*TASK STATEMENT*. All records given below must be printed word for word.

*SOURCE DATA*.
Calculated properties

Task: estimate the r2SCAN result for SbGaNAs in Pmm2, #25.
Answer: heat of formation 0.2 eV atom⁻¹

Task: estimate the PBEsol result for the Ta-Co compound TaCo3 in P63/mmc, #194.
Answer: heat of formation -0.3 eV atom⁻¹

Q: What does rSCAN give for Li2MgC2O6 in R-3?
A: The heat of formation is -2.1 eV atom⁻¹.

Experimentally, TiAl (P4/mmm) has a formation enthalpy of -72.7 kJ/mol.
Q: What does HSE06 give for gamma-TiAl in P4/mmm?
A: The heat of formation is -0.5 eV atom⁻¹.

Task: estimate the N12 result for zircon-type lutetium arsenate.
Answer: heat of formation -2.4 eV atom⁻¹

Task: estimate the PBEsol result for MgAlInHfO6 in R3, #146.
Answer: heat of formation -2.8 eV atom⁻¹

Q: What does r2SCAN give for the Ni-In-Sn compound Ni3In2Sn3 in R-3m, #166?
A: The heat of formation is 0.3 eV atom⁻¹.

Q: What does PBEsol give for the strontium cadmium fluoride SrCd2F6 in C2/m, #12?
A: The heat of formation is -2.7 eV atom⁻¹.

Task: estimate the PBEsol result for CoIrSi in P63/mmc.
Answer: heat of formation -0.5 eV atom⁻¹

Task: estimate the PET-MAD-S 1.6+D3(BJ) (machine-learned potential) result for ordered BiPSe2Te0.25S0.75 in Pm, #6.
Answer: heat of formation -0.2 eV atom⁻¹

Q: What does PET-MAD-S 1.6+D3(BJ) (machine-learned potential) give for copper(I) tetracyanoborate in P-43m, #215?
A: The heat of formation is 0.2 eV atom⁻¹.

Task: estimate the TM result for the beryllium cadmium mercury selenide BeCdHgSe3 in Cm, #8 (remark: doubtful: it includes the strain energy of another functional's geometry).
Answer: heat of formation -0.4 eV atom⁻¹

Computed values

an isolated pair of neutral O and Kr atoms, lowest electronic state found, classical scattering by the repulsive part of the potential, by centre-of-mass energy by scalar-relativistic PBE0 (remark: not checked against measurements) → momentum transfer cross-section σmt at a collision energy of 100 eV 2.58 Å², momentum transfer cross-section σmt at a collision energy of 300 eV 1.57 Å², momentum transfer cross-section σmt at a collision energy of 1000 eV 0.741 Å², momentum transfer cross-section σmt at a collision energy of 3000 eV 0.329 Å²
an isolated pair of neutral P and Br atoms, lowest electronic state found, classical scattering by the repulsive part of the potential, by centre-of-mass energy by scalar-relativistic PBE0 (remark: not checked against measurements) → momentum transfer cross-section σmt at a collision energy of 100 eV 3.75 Å², momentum transfer cross-section σmt at a collision energy of 300 eV 2.14 Å², momentum transfer cross-section σmt at a collision energy of 1000 eV 1.05 Å², momentum transfer cross-section σmt at a collision energy of 3000 eV 0.490 Å²
Xe–Re pair (neutral atoms, isolated), lowest electronic state found, classical scattering by the repulsive part of the potential, by centre-of-mass energy by scalar-relativistic LDA (remark: not checked against measurements) → momentum transfer cross-section σmt at a collision energy of 100 eV 5.83 Å², momentum transfer cross-section σmt at a collision energy of 300 eV 3.79 Å², momentum transfer cross-section σmt at a collision energy of 1000 eV 2.17 Å², momentum transfer cross-section σmt at a collision energy of 3000 eV 1.22 Å²
Ca–V pair (neutral atoms, isolated), lowest electronic state found, classical scattering by the repulsive part of the potential, by centre-of-mass energy by scalar-relativistic CCSD(T) (remark: not checked against measurements; a point of its curve is missing; less sure, as one determinant describes the pair poorly) → momentum transfer cross-section σmt at a collision energy of 100 eV 3.27 Å², momentum transfer cross-section σmt at a collision energy of 300 eV 1.89 Å², momentum transfer cross-section σmt at a collision energy of 1000 eV 0.968 Å², momentum transfer cross-section σmt at a collision energy of 3000 eV 0.451 Å²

First-principles data

A neutral As vacancy (6-fold site) in potassium tantalum arsenide K7TaAs4 [Pmn21] (24-atom cell) was studied in PBE0 (remark: doubtful), where its computed widest gap near the Fermi level equals 1.523 eV and its computed gap between filled and empty levels equals 1.523 eV. In the lab, undoped K7TaAs4 (Pmn21) shows a band gap of 1.8 eV. The (11-20) surface plane of magnesium nickel oxide Mg2NiO3 [P-3m1] (7.5 Å film) was studied in HSE06, where its computed band gap equals 2.51 eV. Within r2SCAN, MgIn2S2Te2 [C2] is found to have a bulk modulus of 29 GPa. Within PBEsol, the (110) surface plane of Y2PdGa intermetallic [P4/mmm] (7.4 Å film) is found to have a work function of 3.48 eV.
Simulation summary

CdTlRbSe2 (space group C2/m, #12) by HLE16 => theoretical maximum gap around the Fermi energy 2.608 eV, theoretical energy separation between the highest filled and lowest empty states 2.608 eV
scheelite-type lutetium vanadate, Ag incorporated on the Lu sublattice, 1 in 8 by hybrid DFT (HSE06) => theoretical maximum gap around the Fermi energy 2.359 eV, theoretical energy separation between the highest filled and lowest empty states 1.582 eV [expt.: undoped LuVO4 (I41/amd): band gap = 3.76 eV (optical absorption)]
BeSb2 (space group C2/c, #15), As incorporated on the Sb sublattice (site 2 of 5), 1 in 32 by r2SCAN0 => theoretical maximum gap around the Fermi energy 1.399 eV, theoretical energy separation between the highest filled and lowest empty states 1.399 eV
ordered Cd0.75Zn0.25S0.5Se0.5 (space group Amm2, #38) by sX-LDA => theoretical maximum gap around the Fermi energy 0.764 eV, theoretical energy separation between the highest filled and lowest empty states 0.764 eV
AlGa4InP6 (space group C2, #5) by DFT (PBEsol) => theoretical maximum gap around the Fermi energy 1.449 eV, theoretical energy separation between the highest filled and lowest empty states 1.449 eV
strontium tin oxide (space group C222_1, #20) by TASK => theoretical maximum gap around the Fermi energy 3.736 eV, theoretical energy separation between the highest filled and lowest empty states 3.736 eV [expt.: SrSnO3 (Pnma): band gap = 4.0 eV (approximate value)]
Rb4RhO5 (space group I4), Cl substituting for O (site 1 of 2), 1 in 15 by DD-r2SCANH (remark: doubtful) => theoretical maximum gap around the Fermi energy 1.329 eV
BiGaPt2Zr2 (space group I-42d, #122), Ge incorporated on the Ga sublattice, 1 in 4 by DFT (r2SCAN) => theoretical maximum gap around the Fermi energy 1.061 eV, theoretical energy separation between the highest filled and lowest empty states 0.000 eV
selenium disulphide (space group P1, #1), Te incorporated on the Se sublattice (site 1 of 2), 1 in 12 by r2SCAN0 => theoretical maximum gap around the Fermi energy 2.984 eV, theoretical energy separation between the highest filled and lowest empty states 2.984 eV
ilmenite-type ZnSiO3 (space group R-3) by r2SCAN+D3(BJ)-ATM => theoretical maximum gap around the Fermi energy 4.794 eV, theoretical energy separation between the highest filled and lowest empty states 4.794 eV
AlGa5Sb6 (space group Pmm2, #25), Pb incorporated on the Al sublattice, 1 in 4 by DFT (r2SCAN) => theoretical maximum gap around the Fermi energy 0.316 eV, theoretical energy separation between the highest filled and lowest empty states 0.000 eV
Zn4P6N12Se (space group I-43m, #217), O incorporated on the N sublattice, 1 in 24 by hybrid DFT (HSE06) => theoretical maximum gap around the Fermi energy 5.396 eV, theoretical energy separation between the highest filled and lowest empty states 0.000 eV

*RESPONSE TO THE EXERCISE*.
Calculated properties

Task: estimate the r2SCAN result for SbGaNAs in Pmm2, #25.
Answer: heat of formation 0.2 eV atom⁻¹

Task: estimate the PBEsol result for the Ta-Co compound TaCo3 in P63/mmc, #194.
Answer: heat of formation -0.3 eV atom⁻¹

Q: What does rSCAN give for Li2MgC2O6 in R-3?
A: The heat of formation is -2.1 eV atom⁻¹.

Experimentally, TiAl (P4/mmm) has a formation enthalpy of -72.7 kJ/mol.
Q: What does HSE06 give for gamma-TiAl in P4/mmm?
A: The heat of formation is -0.5 eV atom⁻¹.

Task: estimate the N12 result for zircon-type lutetium arsenate.
Answer: heat of formation -2.4 eV atom⁻¹

Task: estimate the PBEsol result for MgAlInHfO6 in R3, #146.
Answer: heat of formation -2.8 eV atom⁻¹

Q: What does r2SCAN give for the Ni-In-Sn compound Ni3In2Sn3 in R-3m, #166?
A: The heat of formation is 0.3 eV atom⁻¹.

Q: What does PBEsol give for the strontium cadmium fluoride SrCd2F6 in C2/m, #12?
A: The heat of formation is -2.7 eV atom⁻¹.

Task: estimate the PBEsol result for CoIrSi in P63/mmc.
Answer: heat of formation -0.5 eV atom⁻¹

Task: estimate the PET-MAD-S 1.6+D3(BJ) (machine-learned potential) result for ordered BiPSe2Te0.25S0.75 in Pm, #6.
Answer: heat of formation -0.2 eV atom⁻¹

Q: What does PET-MAD-S 1.6+D3(BJ) (machine-learned potential) give for copper(I) tetracyanoborate in P-43m, #215?
A: The heat of formation is 0.2 eV atom⁻¹.

Task: estimate the TM result for the beryllium cadmium mercury selenide BeCdHgSe3 in Cm, #8 (remark: doubtful: it includes the strain energy of another functional's geometry).
Answer: heat of formation -0.4 eV atom⁻¹

Computed values

an isolated pair of neutral O and Kr atoms, lowest electronic state found, classical scattering by the repulsive part of the potential, by centre-of-mass energy by scalar-relativistic PBE0 (remark: not checked against measurements) → momentum transfer cross-section σmt at a collision energy of 100 eV 2.58 Å², momentum transfer cross-section σmt at a collision energy of 300 eV 1.57 Å², momentum transfer cross-section σmt at a collision energy of 1000 eV 0.741 Å², momentum transfer cross-section σmt at a collision energy of 3000 eV 0.329 Å²
an isolated pair of neutral P and Br atoms, lowest electronic state found, classical scattering by the repulsive part of the potential, by centre-of-mass energy by scalar-relativistic PBE0 (remark: not checked against measurements) → momentum transfer cross-section σmt at a collision energy of 100 eV 3.75 Å², momentum transfer cross-section σmt at a collision energy of 300 eV 2.14 Å², momentum transfer cross-section σmt at a collision energy of 1000 eV 1.05 Å², momentum transfer cross-section σmt at a collision energy of 3000 eV 0.490 Å²
Xe–Re pair (neutral atoms, isolated), lowest electronic state found, classical scattering by the repulsive part of the potential, by centre-of-mass energy by scalar-relativistic LDA (remark: not checked against measurements) → momentum transfer cross-section σmt at a collision energy of 100 eV 5.83 Å², momentum transfer cross-section σmt at a collision energy of 300 eV 3.79 Å², momentum transfer cross-section σmt at a collision energy of 1000 eV 2.17 Å², momentum transfer cross-section σmt at a collision energy of 3000 eV 1.22 Å²
Ca–V pair (neutral atoms, isolated), lowest electronic state found, classical scattering by the repulsive part of the potential, by centre-of-mass energy by scalar-relativistic CCSD(T) (remark: not checked against measurements; a point of its curve is missing; less sure, as one determinant describes the pair poorly) → momentum transfer cross-section σmt at a collision energy of 100 eV 3.27 Å², momentum transfer cross-section σmt at a collision energy of 300 eV 1.89 Å², momentum transfer cross-section σmt at a collision energy of 1000 eV 0.968 Å², momentum transfer cross-section σmt at a collision energy of 3000 eV 0.451 Å²

First-principles data

A neutral As vacancy (6-fold site) in potassium tantalum arsenide K7TaAs4 [Pmn21] (24-atom cell) was studied in PBE0 (remark: doubtful), where its computed widest gap near the Fermi level equals 1.523 eV and its computed gap between filled and empty levels equals 1.523 eV. In the lab, undoped K7TaAs4 (Pmn21) shows a band gap of 1.8 eV. The (11-20) surface plane of magnesium nickel oxide Mg2NiO3 [P-3m1] (7.5 Å film) was studied in HSE06, where its computed band gap equals 2.51 eV. Within r2SCAN, MgIn2S2Te2 [C2] is found to have a bulk modulus of 29 GPa. Within PBEsol, the (110) surface plane of Y2PdGa intermetallic [P4/mmm] (7.4 Å film) is found to have a work function of 3.48 eV.
Simulation summary

CdTlRbSe2 (space group C2/m, #12) by HLE16 => theoretical maximum gap around the Fermi energy 2.608 eV, theoretical energy separation between the highest filled and lowest empty states 2.608 eV
scheelite-type lutetium vanadate, Ag incorporated on the Lu sublattice, 1 in 8 by hybrid DFT (HSE06) => theoretical maximum gap around the Fermi energy 2.359 eV, theoretical energy separation between the highest filled and lowest empty states 1.582 eV [expt.: undoped LuVO4 (I41/amd): band gap = 3.76 eV (optical absorption)]
BeSb2 (space group C2/c, #15), As incorporated on the Sb sublattice (site 2 of 5), 1 in 32 by r2SCAN0 => theoretical maximum gap around the Fermi energy 1.399 eV, theoretical energy separation between the highest filled and lowest empty states 1.399 eV
ordered Cd0.75Zn0.25S0.5Se0.5 (space group Amm2, #38) by sX-LDA => theoretical maximum gap around the Fermi energy 0.764 eV, theoretical energy separation between the highest filled and lowest empty states 0.764 eV
AlGa4InP6 (space group C2, #5) by DFT (PBEsol) => theoretical maximum gap around the Fermi energy 1.449 eV, theoretical energy separation between the highest filled and lowest empty states 1.449 eV
strontium tin oxide (space group C222_1, #20) by TASK => theoretical maximum gap around the Fermi energy 3.736 eV, theoretical energy separation between the highest filled and lowest empty states 3.736 eV [expt.: SrSnO3 (Pnma): band gap = 4.0 eV (approximate value)]
Rb4RhO5 (space group I4), Cl substituting for O (site 1 of 2), 1 in 15 by DD-r2SCANH (remark: doubtful) => theoretical maximum gap around the Fermi energy 1.329 eV
BiGaPt2Zr2 (space group I-42d, #122), Ge incorporated on the Ga sublattice, 1 in 4 by DFT (r2SCAN) => theoretical maximum gap around the Fermi energy 1.061 eV, theoretical energy separation between the highest filled and lowest empty states 0.000 eV
selenium disulphide (space group P1, #1), Te incorporated on the Se sublattice (site 1 of 2), 1 in 12 by r2SCAN0 => theoretical maximum gap around the Fermi energy 2.984 eV, theoretical energy separation between the highest filled and lowest empty states 2.984 eV
ilmenite-type ZnSiO3 (space group R-3) by r2SCAN+D3(BJ)-ATM => theoretical maximum gap around the Fermi energy 4.794 eV, theoretical energy separation between the highest filled and lowest empty states 4.794 eV
AlGa5Sb6 (space group Pmm2, #25), Pb incorporated on the Al sublattice, 1 in 4 by DFT (r2SCAN) => theoretical maximum gap around the Fermi energy 0.316 eV, theoretical energy separation between the highest filled and lowest empty states 0.000 eV
Zn4P6N12Se (space group I-43m, #217), O incorporated on the N sublattice, 1 in 24 by hybrid DFT (HSE06) => theoretical maximum gap around the Fermi energy 5.396 eV, theoretical energy separation between the highest filled and lowest empty states 0.000 eV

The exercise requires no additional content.